We evaluated the influence of Daphnia grazing on water clarity in Onondaga Lake, New York, by testing 2 related hypotheses: (1) that the high clarity (Secchi disk depth [SD]) events observed in 18 years of a 27-year record were occurrences of the clear water phase (CWP) associated with elevated levels of Daphnia grazing, and (2) that reductions in minerogenic (i.e., inorganic) particle concentrations and the accompanying reductions in light scattering (quantified by bm) due to grazing contributed importantly to the SD signatures of the CWPs. Our analysis is based on a 27-year record of the Daphnia population, SD, and the concentration of chlorophyll a (Chl-a), as well as shorter-term characterizations of minerogenic particle concentrations in the lake and application of an optical theory-based SD model previously tested for the lake. The first hypothesis is supported by (a) the consistency of seasonal patterns of Chl-a, SD, and Daphnia biomass, (b) the consistency of Daphnia biomass maxima with literature values associated with the CWP, (c) the positive relationships demonstrated between interannual differences in Daphnia biomass (and estimated grazing rates) and peak SD and duration of high clarity events, and (d) because during CWPs, estimated grazing rates exceed by a wide margin reasonable maximum values of phytoplankton growth rates.
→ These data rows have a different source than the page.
Cu -0.002 10.406 22.102
Cu 4.349 11.216 22.086
Cu 5.959 0.036 24.169
Cu 3.525 0.852 24.169
Cu 1.091 1.667 24.169
Cu 5.436 2.483 24.169
Cu 3.002 3.298 24.169
Cu 0.569 4.113 24.169
Cu 4.913 4.929 24.169
Cu 2.479 5.744 24.169
Cu 0.046 6.56 24.169
Cu 4.39 7.375 24.169
Cu 1.956 8.191 24.169
Cu 6.301 9.006 24.169
Cu 3.867 9.821 24.169
Cu 1.434 10.637 24.169
Cu 0.611 0.271 26.235
Cu 4.956 1.086 26.235
Cu 2.522 1.902 26.235
Cu 0.088 2.717 26.235
Cu 4.433 3.532 26.235
Cu 1.999 4.348 26.235
Cu 6.344 5.163 26.235
Cu 3.91 5.979 26.235
Cu 1.476 6.794 26.235
Cu 5.821 7.609 26.235
Cu 3.387 8.425 26.235
Cu 0.953 9.24 26.235
Cu 5.298 10.056 26.235
Cu 2.864 10.871 26.235

The stack (Cu70Mo55N6), relaxed in r2SCAN under constraints:
131
Lattice="6.7783 0 0 -0.1807 11.4158 0 0 0 33" pbc="T T F"
Mo 2.149 0.519 6.5
Mo 6.446 1.557 6.5
Mo 3.964 2.595 6.5
Mo 1.483 3.632 6.5
Mo 5.78 4.67 6.5
Mo 3.299 5.708 6.5
Mo 0.818 6.746 6.5
Mo 5.115 7.783 6.5
Mo 2.633 8.821 6.5
Mo 0.152 9.859 6.5
Mo 4.449 10.897 6.5
Mo 0 0 8.729
Mo 4.297 1.038 8.729
Mo 1.816 2.076 8.729
Mo 6.113 3.113 8.729
Mo 3.632 4.151 8.729
Mo 1.15 5.189 8.729
Mo 5.447 6.227 8.729
Mo 2.966 7.265 8.729
Mo 0.485 8.302 8.729
Mo 4.782 9.34 8.729
Mo 2.301 10.378 8.729
Mo 1.478 3.631 10.949
Mo 5.767 4.668 10.95
Mo 0.805 6.76 10.944
Mo 5.109 7.782 10.935
Mo 0.157 9.861 10.947
Mo 2.166 0.507 10.95
Mo 6.447 1.545 10.955
Mo 3.977 2.591 10.961
Mo 3.289 5.699 10.962
Mo 2.632 8.815 10.966
Mo 4.458 10.892 10.954
Mo 1.832 2.042 13.135
Mo 4.314 1.015 13.242
Mo 6.112 3.12 13.203
Mo 3.631 4.133 13.214
Mo 1.121 5.222 13.167
Mo 5.393 6.253 13.187
Mo 2.964 7.317 13.171
Mo 0.462 8.289 13.184
Mo 4.8 9.344 13.178
Mo 2.298 10.366 13.197
Mo -0.138 11.402 13.193
N 6.206 3.081 15.207
N 1.125 5.236 15.178
N 4.338 1.045 15.277
Mo 1.463 3.247 15.422
Mo 3.124 5.689 15.359
Mo 2.665 8.813 15.435
Mo 0.182 9.834 15.424
Mo 2.362 0.622 15.452
Mo 5.062 7.759 15.537
Mo 4.456 10.497 15.506
Mo 6.392 1.155 15.619
Mo 5.938 5.044 15.556
Mo 0.84 7.169 15.605
Mo 4.205 2.963 15.716
N 2.847 4.084 16.638
N 4.638 6.076 16.584
N 0.696 11.341 16.613
Cu 6.378 8.568 17.838
Cu 1.994 7.754 17.923
Cu 3.969 9.367 17.861
Cu 1.615 10.151 17.881
Cu 5.825 11.014 17.911
Cu 3.638 0.411 17.957
Cu 1.146 1.33 17.973
Cu 0.074 6.155 18.031
Cu 5.463 2.071 18.06
Cu 3.035 2.818 18.122
Cu 0.522 3.7 18.067
Cu 4.971 4.5 18.061
Cu 2.428 5.335 18.103
Cu 4.379 7.001 18.19
Cu 2.146 0.189 20.025
Cu 0.56 7.55 20.05
Cu 2.504 9.165 20.011
Cu 0.077 9.975 19.998
Cu 4.421 10.784 20.024
Cu 6.489 0.994 20.067
Cu 4.036 1.806 20.109
Cu 1.585 2.638 20.106
Cu 5.925 3.454 20.129
Cu 3.509 4.285 20.129
Cu 1.055 5.092 20.124
Cu 5.427 5.9 20.138
Cu 2.965 6.727 20.127
Cu 4.941 8.373 20.069
Cu 3.562 0.417 22.133
Cu 1.13 1.236 22.143
Cu 1.985 7.79 22.145
Cu 6.343 8.6 22.136
Cu 3.901 9.407 22.128
Cu 1.473 10.221 22.113
Cu 5.818 11.023 22.125
Cu 5.474 2.051 22.154
Cu 3.037 2.873 22.162
Cu 0.603 3.692 22.168
Cu 4.948 4.513 22.179
Cu 2.511 5.331 22.173
Cu 0.084 6.158 22.164
Cu 4.424 6.97 22.164
Cu 4.985 0.674 24.204
Cu 2.552 1.49 24.204
Cu 0.118 2.305 24.204
Cu 4.462 3.121 24.204
Cu 2.029 3.936 24.204
Cu 6.373 4.752 24.204
Cu 3.939 5.567 24.204
Cu 1.506 6.382 24.204
Cu 5.85 7.198 24.204
Cu 3.417 8.013 24.204
Cu 0.983 8.829 24.204
Cu 5.327 9.644 24.204
Cu 2.894 10.459 24.204
Cu 0.46 11.275 24.204
Cu 2.071 0.093 26.27
Cu 6.416 0.909 26.27
Cu 3.982 1.724 26.27
Cu 1.548 2.54 26.27
Cu 5.893 3.355 26.27
Cu 3.459 4.171 26.27
Cu 1.026 4.986 26.27
Cu 5.37 5.801 26.27
Cu 2.936 6.617 26.27
Cu 0.503 7.432 26.27
Cu 4.847 8.248 26.27
Cu 2.414 9.063 26.27
Cu -0.02 9.878 26.27
Cu 4.324 10.694 26.27

The stack (Cu71Mo54N6), relaxed in r2SCAN under constraints:
131
Lattice="6.7783 0 0 -0.1807 11.4158 0 0 0 33" pbc="T T F"
Mo 2.149 0.519 6.5
Mo 6.446 1.557 6.5
Mo 3.964 2.595 6.5
Mo 1.483 3.632 6.5
Mo 5.78 4.67 6.5
Mo 3.299 5.708 6.5
Mo 0.818 6.746 6.5
Mo 5.115 7.783 6.5
Mo 2.633 8.821 6.5
Mo 0.152 9.859 6.5
Mo 4.449 10.897 6.5
Mo 0 0 8.729
Mo 4.297 1.038 8.729
Mo 1.816 2.076 8.729
Mo 6.113 3.113 8.729
Mo 3.632 4.151 8.729
Mo 1.15 5.189 8.729
Mo 5.447 6.227 8.729
Mo 2.966 7.265 8.729
Mo 0.485 8.302 8.729
Mo 4.782 9.34 8.729
Mo 2.301 10.378 8.729
Mo 6.433 1.548 10.925
Mo 3.962 2.593 10.945
Mo 1.491 3.635 10.949
Mo 0.195 9.843 10.933
Mo 4.395 10.902 10.922
Mo 2.133 0.504 10.968
Mo 5.783 4.685 10.954
Mo 3.299 5.724 10.977
Mo 0.825 6.753 10.974
Mo 5.128 7.78 10.966
Mo 2.626 8.822 11.009
Mo 4.857 9.38 13.04
Mo 6.48 11.353 13.041
Mo 6.176 3.121 13.129
Mo 4.292 1.089 13.25
Mo 1.835 2.05 13.177
Mo 3.632 4.127 13.17
Mo 1.172 5.209 13.205
Mo 5.456 6.22 13.205
Mo 2.951 7.245 13.254
Mo 2.295 10.389 13.339
Mo 0.457 8.269 13.36
N 1.17 0.31 14.557
N 3.62 9.214 14.623
Mo 6.43 1.589 15.24
N 3.757 4.029 15.188
N 4.477 1.227 15.304
Mo 5.731 4.483 15.272
Mo 5.037 7.892 15.386
Mo 1.821 3.531 15.485
Mo 3.356 5.966 15.53
N 0.226 8.271 15.456
Mo 0.847 6.372 15.605
Mo 0.209 10.255 15.726
Mo 4.446 10.697 15.716
Mo 2.522 0.958 15.783
Mo 2.227 8.651 15.856
Cu 4.316 2.737 16.494
N 0.503 4.619 16.56
Cu 0.229 3.112 17.811
Cu 0.88 0.713 17.861
Cu 4.314 6.55 17.9
Cu 6.266 8.114 17.932
Cu 3.816 8.937 17.914
Cu 2.35 4.852 17.977
Cu 1.909 7.251 18.046
Cu 2.656 2.376 18.117
Cu 6.647 5.691 18.089
Cu 1.362 9.749 18.079
Cu 5.672 10.506 18.05
Cu 3.202 11.332 18.054
Cu 5.272 1.462 18.162
Cu 4.708 4.136 18.242
Cu 2.364 0.977 20.108
Cu -0.023 1.828 20.068
Cu 4.258 2.627 20.139
Cu 1.82 3.484 20.105
Cu 6.216 4.264 20.139
Cu 3.715 5.139 20.133
Cu 1.328 5.913 20.119
Cu 5.67 6.722 20.068
Cu 3.266 7.556 20.088
Cu 0.822 8.343 20.087
Cu 5.177 9.146 20.088
Cu 2.753 9.955 20.122
Cu 0.299 10.796 20.105
Cu 4.82 0.156 20.156
Cu 6.256 0.439 22.172
Cu 3.808 1.244 22.181
Cu 1.38 2.067 22.165
Cu 5.726 2.874 22.171
Cu 3.284 3.701 22.173
Cu 0.854 4.515 22.191
Cu 5.195 5.327 22.165
Cu 2.756 6.155 22.181
Cu 0.321 6.961 22.168
Cu 4.678 7.767 22.161
Cu 2.237 8.584 22.175
Cu 6.589 9.401 22.164
Cu 4.161 10.206 22.189
Cu 1.725 11.028 22.174
Cu 0.894 0.674 24.229
Cu 5.239 1.489 24.229
Cu 2.805 2.305 24.229
Cu 0.371 3.12 24.229
Cu 4.716 3.936 24.229
Cu 2.282 4.751 24.229
Cu 6.627 5.566 24.229
Cu 4.193 6.382 24.229
Cu 1.759 7.197 24.229
Cu 6.104 8.013 24.229
Cu 3.67 8.828 24.229
Cu 1.236 9.644 24.229
Cu 5.581 10.459 24.229
Cu 3.147 11.274 24.229
Cu 4.758 0.093 26.295
Cu 2.325 0.908 26.295
Cu 6.669 1.724 26.295
Cu 4.236 2.539 26.295
Cu 1.802 3.355 26.295
Cu 6.146 4.17 26.295
Cu 3.713 4.985 26.295
Cu 1.279 5.801 26.295
Cu 5.623 6.616 26.295
Cu 3.19 7.432 26.295
Cu 0.756 8.247 26.295
Cu 5.101 9.062 26.295
Cu 2.667 9.878 26.295
Cu 0.233 10.693 26.295

The stack (Cu70Mo55N6), relaxed in r2SCAN under constraints:
131
Lattice="6.7783 0 0 -0.1807 11.4158 0 0 0 33" pbc="T T F"
Mo 2.149 0.519 6.5
Mo 6.446 1.557 6.5
Mo 3.964 2.595 6.5
Mo 1.483 3.632 6.5
Mo 5.78 4.67 6.5
Mo 3.299 5.708 6.5
Mo 0.818 6.746 6.5
Mo 5.115 7.783 6.5
Mo 2.633 8.821 6.5
Mo 0.152 9.859 6.5
Mo 4.449 10.897 6.5
Mo 0 0 8.729
Mo 4.297 1.038 8.729
Mo 1.816 2.076 8.729
Mo 6.113 3.113 8.729
Mo 3.632 4.151 8.729
Mo 1.15 5.189 8.729
Mo 5.447 6.227 8.729
Mo 2.966 7.265 8.729
Mo 0.485 8.302 8.729
Mo 4.782 9.34 8.729
Mo 2.301 10.378 8.729
Mo 5.826 4.686 10.938
Mo 0.19 9.846 10.93
Mo 4.39 10.894 10.926
Mo 2.125 0.506 10.987
Mo 6.446 1.568 10.951
Mo 3.953 2.583 10.959
Mo 1.483 3.625 10.961
Mo 3.295 5.73 10.953
Mo 0.826 6.741 10.986
Mo 5.121 7.777 10.956
Mo 2.621 8.821 10.996
Mo 3.753 4.204 13.028
Mo 4.865 9.38 13.032
Mo 6.456 11.382 13.032
Mo 4.28 1.047 13.19
Mo 6.084 3.094 13.216
Mo 5.458 6.208 13.201
Mo 1.819 2.06 13.348
Mo 1.166 5.146 13.284
Mo 2.948 7.297 13.277
Mo 0.435 8.258 13.334
Mo 2.275 10.408 13.357
N 2.374 3.814 14.414
N 1.16 0.361 14.511
N 3.55 8.981 14.506
Mo 6.302 1.513 15.428
Mo 5.662 4.628 15.38
Mo 4.994 7.761 15.417
N 0.214 8.253 15.418
Mo 3.874 2.841 15.479
Mo 3.322 5.677 15.49
Mo 4.38 10.639 15.536
Mo 0.109 10.204 15.559
Mo 0.842 6.4 15.662
Mo 2.421 0.684 15.948
Mo 1.205 3.397 15.926
Mo 2.221 8.654 15.891
N 4.5 1.11 16.329
N 0.294 4.891 16.872
Cu 4.362 4.442 17.846
Cu 3.921 6.946 17.807
Cu 5.979 8.577 17.932
Cu 0.763 1.22 17.957
Cu 5.079 1.981 18.004
Cu 2.619 2.759 18.046
Cu 2.054 5.252 17.981
Cu 3.61 9.359 17.965
Cu 1.215 10.166 17.982
Cu 5.588 10.955 17.975
Cu 6.225 6.167 18.063
Cu 1.568 7.659 18.165
Cu 3.282 0.299 18.285
Cu 0.032 3.612 18.296
Cu 3.522 5.534 20.009
Cu 2.183 1.432 20.146
Cu 4.1 3.069 20.057
Cu 1.656 3.878 20.142
Cu 1.065 6.297 20.136
Cu 5.406 7.2 20.07
Cu 3.026 7.964 20.099
Cu 0.574 8.779 20.105
Cu 4.948 9.626 20.08
Cu 0.119 11.216 20.089
Cu 4.679 0.617 20.177
Cu 6.516 2.217 20.162
Cu 5.905 4.744 20.184
Cu 2.518 10.363 20.177
Cu 1.687 0.045 22.19
Cu 6.05 0.855 22.213
Cu 3.607 1.685 22.182
Cu 1.17 2.495 22.193
Cu 5.5 3.308 22.192
Cu 3.09 4.13 22.156
Cu 0.63 4.933 22.199
Cu 4.952 5.779 22.177
Cu 2.541 6.566 22.158
Cu 0.095 7.382 22.173
Cu 4.451 8.214 22.165
Cu 2.011 9 22.193
Cu 6.367 9.831 22.172
Cu 3.942 10.649 22.199
Cu 3.107 0.284 24.239
Cu 0.673 1.099 24.239
Cu 5.018 1.914 24.239
Cu 2.584 2.73 24.239
Cu 0.15 3.545 24.239
Cu 4.495 4.361 24.239
Cu 2.061 5.176 24.239
Cu 6.406 5.991 24.239
Cu 3.972 6.807 24.239
Cu 1.538 7.622 24.239
Cu 5.883 8.438 24.239
Cu 3.449 9.253 24.239
Cu 1.016 10.068 24.239
Cu 5.36 10.884 24.239
Cu 4.538 0.518 26.304
Cu 2.104 1.333 26.304
Cu 6.449 2.149 26.304
Cu 4.015 2.964 26.304
Cu 1.581 3.78 26.304
Cu 5.926 4.595 26.304
Cu 3.492 5.41 26.304
Cu 1.058 6.226 26.304
Cu 5.403 7.041 26.304
Cu 2.969 7.857 26.304
Cu 0.535 8.672 26.304
Cu 4.88 9.487 26.304
Cu 2.446 10.303 26.304
Cu 0.012 11.118 26.304

The stack (Cu70Mo55N6), relaxed in r2SCAN under constraints:
131
Lattice="6.7783 0 0 -0.1807 11.4158 0 0 0 33" pbc="T T F"
Mo 2.149 0.519 6.5
Mo 6.446 1.557 6.5
Mo 3.964 2.595 6.5
Mo 1.483 3.632 6.5
Mo 5.78 4.67 6.5
Mo 3.299 5.708 6.5
Mo 0.818 6.746 6.5
Mo 5.115 7.783 6.5
Mo 2.633 8.821 6.5
Mo 0.152 9.859 6.5
Mo 4.449 10.897 6.5
Mo 0 0 8.729
Mo 4.297 1.038 8.729
Mo 1.816 2.076 8.729
Mo 6.113 3.113 8.729
Mo 3.632 4.151 8.729
Mo 1.15 5.189 8.729
Mo 5.447 6.227 8.729
Mo 2.966 7.265 8.729
Mo 0.485 8.302 8.729
Mo 4.782 9.34 8.729
Mo 2.301 10.378 8.729
Mo 5.743 4.642 10.922
Mo 3.253 5.694 10.919
Mo 0.819 6.765 10.936
Mo 5.119 7.788 10.914
Mo 2.169 0.518 10.992
Mo 6.478 1.552 10.983
Mo 3.993 2.603 11.003
Mo 1.49 3.627 10.987
Mo 2.62 8.814 10.951
Mo 0.181 9.863 10.968
Mo 4.479 10.918 10.967
Mo 5.36 6.196 13.026
Mo 4.708 9.291 13.046
Mo 1.047 5.222 13.054
Mo 4.361 1.064 13.22
Mo 1.899 2.087 13.25
Mo 3.018 7.239 13.221
Mo 0.595 8.366 13.238
Mo 2.402 10.412 13.247
Mo 6.153 3.115 13.317
Mo 3.619 4.21 13.284
Mo -0.092 11.411 13.312
N -0.033 6.744 14.399
N 6.123 9.632 14.45
N 2.349 5.423 14.563
Mo 2.498 0.86 15.546
Mo 6.617 1.288 15.53
Mo 4.202 2.915 15.543
N 6.293 3.208 15.455
Mo 1.629 3.69 15.494
Mo 6.014 5.144 15.475
Mo 2.976 8.614 15.519
Mo 4.631 10.688 15.48
Mo 5.566 7.963 15.629
Mo 0.782 10.029 15.782
Mo 3.749 5.842 15.919
Mo 1.348 6.827 15.881
N 4.551 1.095 16.37
N 2.729 10.456 16.41
Cu 1.153 2.085 17.852
Cu 3.005 3.753 17.871
Cu 0.606 4.562 17.909
Cu 4.232 7.702 17.911
Cu 6.158 9.364 17.903
Cu 5.961 0.383 17.97
Cu 5.526 2.905 18.047
Cu 6.633 6.929 17.975
Cu 1.747 8.509 17.991
Cu 3.582 1.34 18.079
Cu 4.927 5.244 18.09
Cu 3.778 10.129 18.06
Cu 1.405 11.095 18.064
Cu 2.417 6.133 18.159
Cu 2.487 2.292 20.039
Cu 0.094 3.12 20.041
Cu 5.735 8.004 20.045
Cu 5.24 10.436 20.049
Cu 0.566 0.685 20.057
Cu 4.956 1.474 20.098
Cu 4.391 3.892 20.08
Cu 1.977 4.715 20.1
Cu 6.33 5.537 20.097
Cu 3.892 6.35 20.113
Cu 1.385 7.181 20.111
Cu 3.3 8.787 20.067
Cu 0.881 9.641 20.05
Cu 2.836 11.274 20.089
Cu 4.437 0.077 22.145
Cu 1.997 0.894 22.131
Cu 6.354 1.716 22.139
Cu 3.909 2.517 22.141
Cu 1.481 3.331 22.137
Cu 5.825 4.149 22.136
Cu 5.311 6.606 22.145
Cu 2.865 7.417 22.141
Cu 0.417 8.246 22.135
Cu 4.767 9.052 22.131
Cu 2.334 9.867 22.133
Cu -0.1 10.685 22.125
Cu 3.398 4.964 22.151
Cu 0.963 5.781 22.158
Cu 5.86 0.317 24.196
Cu 3.427 1.132 24.196
Cu 0.993 1.948 24.196
Cu 5.337 2.763 24.196
Cu 2.904 3.579 24.196
Cu 0.47 4.394 24.196
Cu 4.815 5.209 24.196
Cu 2.381 6.025 24.196
Cu -0.053 6.84 24.196
Cu 4.292 7.656 24.196
Cu 1.858 8.471 24.196
Cu 6.203 9.287 24.196
Cu 3.769 10.102 24.196
Cu 1.335 10.917 24.196
Cu 0.513 0.551 26.261
Cu 4.857 1.367 26.261
Cu 2.424 2.182 26.261
Cu -0.01 2.998 26.261
Cu 4.334 3.813 26.261
Cu 1.901 4.628 26.261
Cu 6.245 5.444 26.261
Cu 3.812 6.259 26.261
Cu 1.378 7.075 26.261
Cu 5.722 7.89 26.261
Cu 3.289 8.705 26.261
Cu 0.855 9.521 26.261
Cu 5.2 10.336 26.261
Cu 2.766 11.152 26.261

The stack (Cu70Mo55N6), relaxed in r2SCAN under constraints:
131
Lattice="6.7783 0 0 -0.1807 11.4158 0 0 0 33" pbc="T T F"
Mo 2.149 0.519 6.5
Mo 6.446 1.557 6.5
Mo 3.964 2.595 6.5
Mo 1.483 3.632 6.5
Mo 5.78 4.67 6.5
Mo 3.299 5.708 6.5
Mo 0.818 6.746 6.5
Mo 5.115 7.783 6.5
Mo 2.633 8.821 6.5
Mo 0.152 9.859 6.5
Mo 4.449 10.897 6.5
Mo 0 0 8.729
Mo 4.297 1.038 8.729
Mo 1.816 2.076 8.729
Mo 6.113 3.113 8.729
Mo 3.632 4.151 8.729
Mo 1.15 5.189 8.729
Mo 5.447 6.227 8.729
Mo 2.966 7.265 8.729
Mo 0.485 8.302 8.729
Mo 4.782 9.34 8.729
Mo 2.301 10.378 8.729
Mo 5.768 4.675 10.949
Mo 3.297 5.704 10.944
Mo 5.123 7.781 10.934
Mo 2.153 0.512 10.955
Mo 6.439 1.559 10.96
Mo 3.955 2.6 10.956
Mo 1.47 3.637 10.952
Mo 0.818 6.747 10.959
Mo 2.651 8.813 10.952
Mo 0.167 9.858 10.953
Mo 4.452 10.891 10.971
Mo 4.308 1.062 13.18
Mo 1.796 2.075 13.151
Mo 6.097 3.158 13.195
Mo 3.58 4.17 13.207
Mo 1.153 5.221 13.176
Mo 5.433 6.23 13.18
Mo 2.992 7.28 13.173
Mo 0.507 8.272 13.167
Mo 4.837 9.321 13.221
Mo 2.293 10.353 13.242
Mo -0.173 11.392 13.192
N 4.314 1.086 15.214
N 6.087 3.111 15.23
N 2.293 10.365 15.317
Mo 2.343 0.915 15.425
Mo 1.302 3.619 15.436
Mo 3.25 5.744 15.44
Mo 0.83 6.793 15.415
Mo 0.347 9.77 15.44
Mo 6.313 1.144 15.493
Mo 5.836 5.071 15.53
Mo 5.202 7.743 15.472
Mo 4.376 10.509 15.502
Mo 2.74 8.443 15.557
Mo 4.086 3.048 15.658
N 1.123 1.816 16.612
N 2.764 4.2 16.65
N 6.018 10.9 16.673
Cu 1.614 5.707 17.824
Cu 6.009 6.55 17.811
Cu 3.569 7.303 17.814
Cu 1.101 8.165 17.766
Cu 4.161 4.874 17.945
Cu 5.389 8.971 17.852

The second hypothesis is supported by (a) demonstration that the minerogenic particle sizes responsible for bm (and so its influence on SD) are within the size range subject to Daphnia grazing, and (b) application of the SD model, in the context of SD and Chl-a observations, showing that a reduction in bm is necessary to explain the high SD values observed during CWPs. Finally, a review of the growing literature on the contribution of bm to the overall particle scattering coefficient in various lakes suggests that minerogenic particles are often important to the SD signature of CWPs.